## [What to work on]
Give the data again in full. Keep every line the same.

*** Begin section ***

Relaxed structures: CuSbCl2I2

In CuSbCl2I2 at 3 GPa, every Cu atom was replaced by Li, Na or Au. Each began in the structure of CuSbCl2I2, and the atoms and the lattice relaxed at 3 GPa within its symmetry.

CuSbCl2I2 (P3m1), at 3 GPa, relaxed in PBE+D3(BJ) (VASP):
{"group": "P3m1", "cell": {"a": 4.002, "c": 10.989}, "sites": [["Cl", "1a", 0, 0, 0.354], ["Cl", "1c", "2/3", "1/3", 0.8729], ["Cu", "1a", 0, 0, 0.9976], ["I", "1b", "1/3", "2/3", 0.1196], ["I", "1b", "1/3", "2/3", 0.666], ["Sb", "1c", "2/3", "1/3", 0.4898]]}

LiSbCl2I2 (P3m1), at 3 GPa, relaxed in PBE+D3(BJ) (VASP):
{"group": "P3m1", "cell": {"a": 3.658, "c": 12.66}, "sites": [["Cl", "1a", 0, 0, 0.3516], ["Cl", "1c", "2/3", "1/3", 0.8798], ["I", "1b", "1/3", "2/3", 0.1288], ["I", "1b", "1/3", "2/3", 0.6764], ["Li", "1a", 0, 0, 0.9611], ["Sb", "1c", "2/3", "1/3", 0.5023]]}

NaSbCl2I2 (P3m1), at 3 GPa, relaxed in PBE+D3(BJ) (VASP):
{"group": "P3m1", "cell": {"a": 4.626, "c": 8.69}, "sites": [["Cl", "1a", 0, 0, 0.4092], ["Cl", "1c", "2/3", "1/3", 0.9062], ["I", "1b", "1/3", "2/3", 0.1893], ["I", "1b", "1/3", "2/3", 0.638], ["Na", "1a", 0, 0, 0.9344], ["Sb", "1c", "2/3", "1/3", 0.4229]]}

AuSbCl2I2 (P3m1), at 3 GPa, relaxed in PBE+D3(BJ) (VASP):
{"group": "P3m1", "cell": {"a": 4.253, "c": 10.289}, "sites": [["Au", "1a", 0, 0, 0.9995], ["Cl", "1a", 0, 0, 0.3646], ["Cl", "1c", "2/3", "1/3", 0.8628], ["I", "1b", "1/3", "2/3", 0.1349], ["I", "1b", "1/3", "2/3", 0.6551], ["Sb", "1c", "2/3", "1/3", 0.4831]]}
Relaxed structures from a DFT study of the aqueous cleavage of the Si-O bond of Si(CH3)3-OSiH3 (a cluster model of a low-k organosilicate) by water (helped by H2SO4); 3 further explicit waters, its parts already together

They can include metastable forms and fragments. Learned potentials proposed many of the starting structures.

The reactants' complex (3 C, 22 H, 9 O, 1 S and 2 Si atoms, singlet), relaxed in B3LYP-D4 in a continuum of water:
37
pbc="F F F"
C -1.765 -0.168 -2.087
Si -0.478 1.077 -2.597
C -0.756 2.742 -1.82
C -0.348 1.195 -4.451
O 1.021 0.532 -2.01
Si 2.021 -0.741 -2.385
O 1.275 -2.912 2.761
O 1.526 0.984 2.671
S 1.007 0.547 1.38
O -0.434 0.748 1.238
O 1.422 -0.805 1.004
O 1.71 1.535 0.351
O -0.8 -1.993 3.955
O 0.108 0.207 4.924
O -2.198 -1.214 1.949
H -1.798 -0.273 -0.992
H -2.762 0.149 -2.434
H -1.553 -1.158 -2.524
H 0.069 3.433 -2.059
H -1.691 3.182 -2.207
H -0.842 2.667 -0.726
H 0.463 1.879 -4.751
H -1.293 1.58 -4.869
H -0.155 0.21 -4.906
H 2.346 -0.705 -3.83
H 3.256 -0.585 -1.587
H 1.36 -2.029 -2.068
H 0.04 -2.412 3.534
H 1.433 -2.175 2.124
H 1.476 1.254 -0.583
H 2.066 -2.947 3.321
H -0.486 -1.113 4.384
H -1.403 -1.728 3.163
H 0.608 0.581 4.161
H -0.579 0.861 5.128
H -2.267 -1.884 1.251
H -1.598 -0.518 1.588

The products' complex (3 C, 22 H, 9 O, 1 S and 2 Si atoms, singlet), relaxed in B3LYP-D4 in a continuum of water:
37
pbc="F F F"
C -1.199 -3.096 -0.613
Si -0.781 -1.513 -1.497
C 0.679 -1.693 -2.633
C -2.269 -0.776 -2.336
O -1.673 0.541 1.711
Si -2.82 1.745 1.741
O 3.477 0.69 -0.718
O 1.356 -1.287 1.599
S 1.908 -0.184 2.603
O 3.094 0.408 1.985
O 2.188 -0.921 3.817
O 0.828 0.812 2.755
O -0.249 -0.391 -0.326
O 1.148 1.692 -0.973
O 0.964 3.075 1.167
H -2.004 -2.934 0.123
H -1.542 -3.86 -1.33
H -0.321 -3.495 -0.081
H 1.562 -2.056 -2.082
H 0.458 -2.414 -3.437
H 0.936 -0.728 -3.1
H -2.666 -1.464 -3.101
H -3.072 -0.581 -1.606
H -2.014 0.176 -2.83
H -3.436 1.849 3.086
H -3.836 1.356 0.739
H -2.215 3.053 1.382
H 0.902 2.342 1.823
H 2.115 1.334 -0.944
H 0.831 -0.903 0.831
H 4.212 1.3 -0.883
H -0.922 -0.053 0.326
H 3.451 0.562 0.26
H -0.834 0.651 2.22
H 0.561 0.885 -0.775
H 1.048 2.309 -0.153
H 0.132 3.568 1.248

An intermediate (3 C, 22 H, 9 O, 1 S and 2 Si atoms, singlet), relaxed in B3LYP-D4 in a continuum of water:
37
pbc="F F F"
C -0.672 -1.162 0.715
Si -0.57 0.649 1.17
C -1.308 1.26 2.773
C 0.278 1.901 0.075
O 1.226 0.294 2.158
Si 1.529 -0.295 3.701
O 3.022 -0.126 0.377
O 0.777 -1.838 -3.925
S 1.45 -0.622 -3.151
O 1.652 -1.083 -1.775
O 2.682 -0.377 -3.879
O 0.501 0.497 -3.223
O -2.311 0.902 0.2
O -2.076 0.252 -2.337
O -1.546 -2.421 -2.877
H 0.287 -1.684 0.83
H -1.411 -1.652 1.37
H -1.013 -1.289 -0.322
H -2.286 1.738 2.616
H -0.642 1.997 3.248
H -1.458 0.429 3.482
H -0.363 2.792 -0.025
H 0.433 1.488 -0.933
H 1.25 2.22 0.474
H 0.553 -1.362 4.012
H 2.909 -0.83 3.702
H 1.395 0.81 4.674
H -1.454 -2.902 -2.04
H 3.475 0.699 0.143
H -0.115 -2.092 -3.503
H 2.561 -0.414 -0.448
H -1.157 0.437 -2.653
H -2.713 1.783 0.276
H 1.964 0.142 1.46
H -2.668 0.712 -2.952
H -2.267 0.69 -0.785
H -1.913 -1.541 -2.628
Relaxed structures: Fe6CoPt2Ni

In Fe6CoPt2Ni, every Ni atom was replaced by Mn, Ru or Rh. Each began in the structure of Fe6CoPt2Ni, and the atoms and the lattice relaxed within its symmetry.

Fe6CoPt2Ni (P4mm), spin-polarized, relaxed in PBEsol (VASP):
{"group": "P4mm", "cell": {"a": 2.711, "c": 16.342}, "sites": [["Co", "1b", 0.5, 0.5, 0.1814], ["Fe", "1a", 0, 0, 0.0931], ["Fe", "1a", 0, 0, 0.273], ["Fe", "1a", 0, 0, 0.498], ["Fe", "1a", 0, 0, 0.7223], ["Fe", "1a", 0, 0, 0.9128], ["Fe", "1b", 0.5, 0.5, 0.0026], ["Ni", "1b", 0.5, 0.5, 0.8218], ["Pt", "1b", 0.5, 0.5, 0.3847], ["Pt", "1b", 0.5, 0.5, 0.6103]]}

*** End section ***

## [Solution below]
Relaxed structures: CuSbCl2I2

In CuSbCl2I2 at 3 GPa, every Cu atom was replaced by Li, Na or Au. Each began in the structure of CuSbCl2I2, and the atoms and the lattice relaxed at 3 GPa within its symmetry.

CuSbCl2I2 (P3m1), at 3 GPa, relaxed in PBE+D3(BJ) (VASP):
{"group": "P3m1", "cell": {"a": 4.002, "c": 10.989}, "sites": [["Cl", "1a", 0, 0, 0.354], ["Cl", "1c", "2/3", "1/3", 0.8729], ["Cu", "1a", 0, 0, 0.9976], ["I", "1b", "1/3", "2/3", 0.1196], ["I", "1b", "1/3", "2/3", 0.666], ["Sb", "1c", "2/3", "1/3", 0.4898]]}

LiSbCl2I2 (P3m1), at 3 GPa, relaxed in PBE+D3(BJ) (VASP):
{"group": "P3m1", "cell": {"a": 3.658, "c": 12.66}, "sites": [["Cl", "1a", 0, 0, 0.3516], ["Cl", "1c", "2/3", "1/3", 0.8798], ["I", "1b", "1/3", "2/3", 0.1288], ["I", "1b", "1/3", "2/3", 0.6764], ["Li", "1a", 0, 0, 0.9611], ["Sb", "1c", "2/3", "1/3", 0.5023]]}

NaSbCl2I2 (P3m1), at 3 GPa, relaxed in PBE+D3(BJ) (VASP):
{"group": "P3m1", "cell": {"a": 4.626, "c": 8.69}, "sites": [["Cl", "1a", 0, 0, 0.4092], ["Cl", "1c", "2/3", "1/3", 0.9062], ["I", "1b", "1/3", "2/3", 0.1893], ["I", "1b", "1/3", "2/3", 0.638], ["Na", "1a", 0, 0, 0.9344], ["Sb", "1c", "2/3", "1/3", 0.4229]]}

AuSbCl2I2 (P3m1), at 3 GPa, relaxed in PBE+D3(BJ) (VASP):
{"group": "P3m1", "cell": {"a": 4.253, "c": 10.289}, "sites": [["Au", "1a", 0, 0, 0.9995], ["Cl", "1a", 0, 0, 0.3646], ["Cl", "1c", "2/3", "1/3", 0.8628], ["I", "1b", "1/3", "2/3", 0.1349], ["I", "1b", "1/3", "2/3", 0.6551], ["Sb", "1c", "2/3", "1/3", 0.4831]]}
Relaxed structures from a DFT study of the aqueous cleavage of the Si-O bond of Si(CH3)3-OSiH3 (a cluster model of a low-k organosilicate) by water (helped by H2SO4); 3 further explicit waters, its parts already together

They can include metastable forms and fragments. Learned potentials proposed many of the starting structures.

The reactants' complex (3 C, 22 H, 9 O, 1 S and 2 Si atoms, singlet), relaxed in B3LYP-D4 in a continuum of water:
37
pbc="F F F"
C -1.765 -0.168 -2.087
Si -0.478 1.077 -2.597
C -0.756 2.742 -1.82
C -0.348 1.195 -4.451
O 1.021 0.532 -2.01
Si 2.021 -0.741 -2.385
O 1.275 -2.912 2.761
O 1.526 0.984 2.671
S 1.007 0.547 1.38
O -0.434 0.748 1.238
O 1.422 -0.805 1.004
O 1.71 1.535 0.351
O -0.8 -1.993 3.955
O 0.108 0.207 4.924
O -2.198 -1.214 1.949
H -1.798 -0.273 -0.992
H -2.762 0.149 -2.434
H -1.553 -1.158 -2.524
H 0.069 3.433 -2.059
H -1.691 3.182 -2.207
H -0.842 2.667 -0.726
H 0.463 1.879 -4.751
H -1.293 1.58 -4.869
H -0.155 0.21 -4.906
H 2.346 -0.705 -3.83
H 3.256 -0.585 -1.587
H 1.36 -2.029 -2.068
H 0.04 -2.412 3.534
H 1.433 -2.175 2.124
H 1.476 1.254 -0.583
H 2.066 -2.947 3.321
H -0.486 -1.113 4.384
H -1.403 -1.728 3.163
H 0.608 0.581 4.161
H -0.579 0.861 5.128
H -2.267 -1.884 1.251
H -1.598 -0.518 1.588

The products' complex (3 C, 22 H, 9 O, 1 S and 2 Si atoms, singlet), relaxed in B3LYP-D4 in a continuum of water:
37
pbc="F F F"
C -1.199 -3.096 -0.613
Si -0.781 -1.513 -1.497
C 0.679 -1.693 -2.633
C -2.269 -0.776 -2.336
O -1.673 0.541 1.711
Si -2.82 1.745 1.741
O 3.477 0.69 -0.718
O 1.356 -1.287 1.599
S 1.908 -0.184 2.603
O 3.094 0.408 1.985
O 2.188 -0.921 3.817
O 0.828 0.812 2.755
O -0.249 -0.391 -0.326
O 1.148 1.692 -0.973
O 0.964 3.075 1.167
H -2.004 -2.934 0.123
H -1.542 -3.86 -1.33
H -0.321 -3.495 -0.081
H 1.562 -2.056 -2.082
H 0.458 -2.414 -3.437
H 0.936 -0.728 -3.1
H -2.666 -1.464 -3.101
H -3.072 -0.581 -1.606
H -2.014 0.176 -2.83
H -3.436 1.849 3.086
H -3.836 1.356 0.739
H -2.215 3.053 1.382
H 0.902 2.342 1.823
H 2.115 1.334 -0.944
H 0.831 -0.903 0.831
H 4.212 1.3 -0.883
H -0.922 -0.053 0.326
H 3.451 0.562 0.26
H -0.834 0.651 2.22
H 0.561 0.885 -0.775
H 1.048 2.309 -0.153
H 0.132 3.568 1.248

An intermediate (3 C, 22 H, 9 O, 1 S and 2 Si atoms, singlet), relaxed in B3LYP-D4 in a continuum of water:
37
pbc="F F F"
C -0.672 -1.162 0.715
Si -0.57 0.649 1.17
C -1.308 1.26 2.773
C 0.278 1.901 0.075
O 1.226 0.294 2.158
Si 1.529 -0.295 3.701
O 3.022 -0.126 0.377
O 0.777 -1.838 -3.925
S 1.45 -0.622 -3.151
O 1.652 -1.083 -1.775
O 2.682 -0.377 -3.879
O 0.501 0.497 -3.223
O -2.311 0.902 0.2
O -2.076 0.252 -2.337
O -1.546 -2.421 -2.877
H 0.287 -1.684 0.83
H -1.411 -1.652 1.37
H -1.013 -1.289 -0.322
H -2.286 1.738 2.616
H -0.642 1.997 3.248
H -1.458 0.429 3.482
H -0.363 2.792 -0.025
H 0.433 1.488 -0.933
H 1.25 2.22 0.474
H 0.553 -1.362 4.012
H 2.909 -0.83 3.702
H 1.395 0.81 4.674
H -1.454 -2.902 -2.04
H 3.475 0.699 0.143
H -0.115 -2.092 -3.503
H 2.561 -0.414 -0.448
H -1.157 0.437 -2.653
H -2.713 1.783 0.276
H 1.964 0.142 1.46
H -2.668 0.712 -2.952
H -2.267 0.69 -0.785
H -1.913 -1.541 -2.628
Relaxed structures: Fe6CoPt2Ni

In Fe6CoPt2Ni, every Ni atom was replaced by Mn, Ru or Rh. Each began in the structure of Fe6CoPt2Ni, and the atoms and the lattice relaxed within its symmetry.

Fe6CoPt2Ni (P4mm), spin-polarized, relaxed in PBEsol (VASP):
{"group": "P4mm", "cell": {"a": 2.711, "c": 16.342}, "sites": [["Co", "1b", 0.5, 0.5, 0.1814], ["Fe", "1a", 0, 0, 0.0931], ["Fe", "1a", 0, 0, 0.273], ["Fe", "1a", 0, 0, 0.498], ["Fe", "1a", 0, 0, 0.7223], ["Fe", "1a", 0, 0, 0.9128], ["Fe", "1b", 0.5, 0.5, 0.0026], ["Ni", "1b", 0.5, 0.5, 0.8218], ["Pt", "1b", 0.5, 0.5, 0.3847], ["Pt", "1b", 0.5, 0.5, 0.6103]]}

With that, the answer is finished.